Bishkek Jewish Summer Camp Provides Safe, Supportive Environment
Thirty Jewish children from Bishkek, Kyrgyzstan, took part in a special week-long keytana (Hebrew for day camp) from July 1st – 8th, 2010.
The keytana, organized by the Jewish Agency’s FSU Education Department Sunday School Unit, offered the children a respite from the violent political events that rocked Bishkek, the capital city of Kyrgyzstan, in 2009-10. Many children were traumatized by the internal fighting and ethnic violence in the South of the country in June 2010. The day camp offered them a sense of normalcy and an opportunity to learn and play in a safe, supportive environment.

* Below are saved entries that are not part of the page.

First-principles data

crystal; space group; case; theory; remark; result; experimental value
HNiOCl; Cm; two-up, one-down spin sequence; M06-SX; -; magnetization M 0.17 μB/atom; -
Sn7Si2C3; P3m1; -; hybrid DFT (HSE06); -; density of states N(E) averaged over approximately E_F ± 0.4 eV 0.306 states/eV per atom; -
CrYB4; Cmmm; -; vdW-DF-cx; -; calculated bandgap energy 0.00 eV; CrYB4 (Pbam): band gap 0.17 eV
AgF2H; R-3m; (0001) biaxial strain, ε_∥ = +2%, ε_⊥ = 0; hybrid DFT (HSE06); -; calculated bandgap energy 3.57 eV; -
Ru5Fe2Si; Pbam; -; DFT (r2SCAN); not the ground state; magnetization M 0.71 μB/atom; -
GaPd8Ru2; C2/m; -; PET-OMat-S (machine-learned potential); -; "Voigt–Reuss–Hill shear modulus 58.77 GPa; aggregate Young's modulus Y (VRH) 158.5 GPa; Poisson's ratio (Voigt–Reuss–Hill average) 0.349; polycrystalline longitudinal sound velocity 4.717 km s⁻¹; transverse sound velocity v_t of the polycrystalline aggregate 2.273 km s⁻¹; Debye temperature derived from elastic moduli 309.1 K"; -
NiCo2HfSi5; P3m1; uniaxial [0001] strain of +1.6%; hybrid DFT (HSE06); -; density of states N(E) averaged over approximately E_F ± 0.2 eV 0.258 states/eV per atom; -
Al4CuNi; P3m1; -; PET-OMat-S (machine-learned potential); -; "Voigt–Reuss–Hill shear modulus 40.11 GPa; aggregate Young's modulus Y (VRH) 106.8 GPa; elastic tensor component C11 142.5 GPa; elastic tensor component C12 75.69 GPa; elastic tensor component C13 81.84 GPa; elastic tensor component C33 204.3 GPa"; -
Hf2SnS5Te; P3m1; +3% biaxial strain in the (0001) plane; DFT-LDA; -; density of states N(E) averaged over approximately E_F ± 0.2 eV 0.112 states/eV per atom; -
SbP5; Cm; -3% isotropic strain within the (001) plane; HSE06+D3(BJ); -; calculated bandgap energy 0.00 eV; -
Fe5ZrMn4; P4/mmm; under 6 GPa; DFT (PBEsol); -; bulk modulus B_0 254 GPa; -
CdInTlGeTe4; I222; at the lattice parameters of TlInCdGeSe4; DFT-LDA; -; calculated bandgap energy 0.00 eV; -
SrNi2In2; C2/m; -; DFT (r2SCAN); -; formation enthalpy -0.29 eV/atom; -
Ga2S3; I41md; -2% uniaxial strain along [001]; mBJ; -; harmonic mean of the directional hole effective masses 0.919 m_0; -
Ti2Sn; P63/mmc; -; WC; -; "elastic tensor component C44 52.66 GPa; Poisson's ratio (Voigt–Reuss–Hill average) 0.287; polycrystalline longitudinal sound velocity 5.629 km s⁻¹; transverse sound velocity v_t of the polycrystalline aggregate 3.078 km s⁻¹; Debye temperature derived from elastic moduli 390.4 K"; -
In3BP4; R-3m; under 6 GPa; GFN1-xTB (tight binding); -; volume 16.9 Å3/atom; -
MgB2S4; I4/m; -; B3LYP; -; volume 18.5 Å3/atom; -
Fe9Co2Mn; P4/mmm; -; TASK; -; magnetization M 2.71 μB/atom; -
Al4CdP4Te; R3m; -; SCAN; -; calculated E_g (direct) 1.260 eV; -
Ti2VS2Se4; P3m1; -; DFT-LDA; -; magnetization M 0.07 μB/atom; -
Bi2Ca2SrBaO; I4mm; at the lattice parameters of BaSrCa2Sb2O; hybrid DFT (HSE06); -; calculated bandgap energy 1.13 eV; -
ordered Zr0.5Ti1.5Ge; Fmm2; uniaxial [100] strain of +2.4%; DFT (r2SCAN); -; "longest Ge bond length in the first coordination shell 2.765 Å; average transverse strain -0.600 %"; -
Pb4GeSe5; I4; -; mBEEF; -; harmonic mean of the directional hole effective masses 0.219 m_0; -
Sc3Co4Si4; Immm; -; GAM; -; density of states N(E) averaged over approximately E_F ± 0.4 eV 0.715 states/eV per atom; -
PtCoSi2; Pmc21; -; HISS; -; calculated bandgap energy 0.00 eV; -
Tb2O2S; I4/mmm; -; DFT (PBEsol); -; volume 16.4 Å3/atom; -
Pd4Co3Fe2; C2/m; -; SevenNet-0 (machine-learned potential); doubtful: it relaxed to a cell whose proportions differ from the given one's by over 8%; formation enthalpy 0.01 eV/atom; -
thortveitite (Sc2Si2O7); C2/m; -; DFT (PBEsol); -; volume 11.5 Å3/atom; volume 11.47 Å³/atom (diffraction)
PbIn2ZnAs4; I-42m; -; SG4; -; bulk modulus B_0 56 GPa; -
NiMg2Sr; Cmcm; -; PET-OMat-S (machine-learned potential); -; lowest zone-centre optic mode frequency (negative when imaginary) 52.64 1/cm; -
Mo4W5; I4/mmm; uniaxial [110] strain of +4.5%; PET-OMAD-S (machine-learned potential); -; volume 15.8 Å3/atom; -
PbAg8; I4/mmm; -; AM05; doubtful: the k-mesh, or the interpolation on it, may be too coarse; density of states N(E) averaged over approximately E_F ± 0.2 eV 0.233 states/eV per atom; -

The keytana program was packed with educational and entertaining components designed to help the children forget the recent traumas they had experienced on a daily basis on the streets of Bishkek. Divided into age groups, the children participated in classes on Jewish history and tradition, Hebrew language instruction, as well as general subjects such as English language, Music, Dance, and the Arts. There were outings to attractions like a water park, a fair, an amusement park, and the cinema. One of the most exciting activities was the Maccabiada day, where the children competed in different sporting events, games, and tournaments.
The keytana received positive feedback from the children and especially from the parents who felt that the time spent in the keytana helped their children overcome psychological traumas and provided them with a safe learning environment.
All the children who attended the keytana are active members of the Jewish Agency Sunday school program in Bishkek. Established in 2003, it is the only Jewish Sunday school in Bishkek. It continued to run the disturbances this past year, even when many public schools were closed.
The Bishkek Sunday school belongs to a network of 100 Sunday schools that are currently operating across the FSU. The Sunday school program in the FSU is one of the most far reaching programs, both in terms of the number of communities and the number of participants, and demonstrates the Jewish Agency’s strategic commitment to strengthen Jewish identity and a connection to Israel among young Jews in the FSU.
The grassroots community nature of the Sunday school program blends formal and informal education as children study the Hebrew language and learn about the modern State of Israel, Jewish holidays, Jewish history and tradition, and much more.
The keytana for Jewish children of Kyrgyzstan was made possible by ongoing support provided by the UJA-Federation of New York to the Jewish Agency Sunday school program and served as a vivid example of Jewish solidarity and mutual responsibility.